/cfpb-prediction

Project to predict the outcome of CFPB complaints.

Primary LanguageJupyter NotebookMIT LicenseMIT

cfpb-prediction

A project to predict the outcome of CFPB complaints from the Spring of 2019.

The Consumer Financial Protection Bureau (CFPB) allows consumers to submit complaints about financial products and services. The CFPB then sends these complaints to the associated companies, who are obliged to respond within 15 days. Companies must provide consumers with a response. Between January 2015 and January 2019, just over 5% of these responses entailed monetary relief for the consumer. Many complainants choose to allow the CFPB to publish the narrative text they used to describe the issue in their own words. The CFPB posts many (but not all) of the details of these complaints online in the CFPB Consumer Complaint Database (the “Complaint Database”).

This repository includes the data and code used in an effort to use the text of consumer complaint narratives to predict whether consumers will receive monetary relif. This repository includes a tuned random forest model, which uses as predictors only discrete data readily available in the Complaint Database. It also includes a bag-of-words SVM classifier, which uses only the textual attributes of the complaint narrative.
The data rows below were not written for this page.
Approximate values from a learned model.

When a CuAu(101) coating on MoN(10−10) is calculated with ML-r2SCAN+rVV10 (remark: this method failed a lab check), the work of separation W_sep is 1.97 J m⁻².
When a dilute Mg solute in Ta (Im-3m) is calculated with ML-r2SCAN, the solution enthalpy referenced to the pure solute element is 1.17 eV.
When Al2 Pd5 Y1 (No. 139) is calculated with ML-r2SCAN, the ΔH_f is -0.93 eV atom⁻¹.
We ran ML-r2SCAN+rVV10 on a-B17Si17Ge2.2O63.8 (remark: a learned potential made the glass) and found that its tensile modulus is 39.4 GPa.
When MgGa2H8 (P-3m1) is calculated with ML-r2SCAN+rVV10, the ΔH_f is -0.04 eV atom⁻¹.
We ran ML-r2SCAN on a crystalline MoTaN2/a-HfO2 stack, with 7 O/nm² at the interface (remark: a learned potential made the glass; this method failed a lab check) and found that its effective workfunction Φ_eff is 5.15 eV.
When a-Zr15.7Hf12.3Ti5.3O66.7 is calculated with ML-r2SCAN+rVV10 (remark: a learned potential made the glass), the tensile modulus is 140 GPa.
When Co1 Mg30 O32 Y1 (No. 123) is calculated with ML-r2SCAN+U, the G is 126 GPa.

Q: What does ML-DFT-r2SCAN give for Ba2InZn3 in C2/m?
A: The shear modulus G is 12.3 GPa.

Q: What does an ML model of a dielectric-dependent hybrid + spin-orbit coupling give for a KxAg1−xNbO3 (x = 0.5)/NaTaxSb1−xO3 (x = 0.5) heterostructure on a (001) KTaO3 substrate (remark: this method failed a lab check)?
A: The conduction band discontinuity ΔE_c (positive if higher in NaTa0.5Sb0.5O3) is 1.26 eV.

Q: What does ML-r²SCAN+rVV10 give for amorphous Nb72Si28 oxide (remark: a learned potential made the glass)?
A: The elastic modulus is 61 GPa.

Q: What does ML-r²SCAN with HSE06 band edges give for a substitutional P impurity at the Se site in ordered Mg0.25Zn0.75Se in I-42m (remark: further charges may be stable)?
A: The (0/-) CTL above the VBM is 0.76 eV.

Q: What does ML-DFT-HSE06 give for BaGeS3 in Pnma?
A: The ε_inf is 4.79.

Q: What does ML-r²SCAN+rVV10 give for Bi2Ca3S7 in P-6?
A: The estimated band-gap energy is 1.14 eV.

Q: What does ML-DFT-HSE06 give for MoNaS3Th in P-6m2?
A: The estimated band-gap energy is 0.00 eV.

Task: estimate the ML model of a dielectric-dependent hybrid + spin-orbit coupling result for β-Al0.25In0.25Ga1.5O3/β-Al0.75Ga1.25O3 on β-Al0.25Ga1.75O3(010) (remark: this method failed a lab check).
Answer: valence band discontinuity ΔE_v (positive if higher in β-Al0.25In0.25Ga1.5O3) 0.00 eV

SVM BOW Classifier: https://github.com/kharaldsson/cfpb-prediction/blob/main/notebooks/cfpb_SVM.ipynb

Random Forest Classifier: https://github.com/kharaldsson/cfpb-prediction/blob/main/notebooks/cfpb_rf.ipynb

You can find the source data for this project here: https://www.kaggle.com/kharaldsson/consumter-complaints?select=Consumer_Complaints_20190324.csv

You can find a csv version of the preprocessed data here: https://www.kaggle.com/kharaldsson/cfpb-feature-engineering/output?select=narr_df_02.csv

Otherwise, both the raw data and the preprocessed data are stored as compressed pkl files in this repository.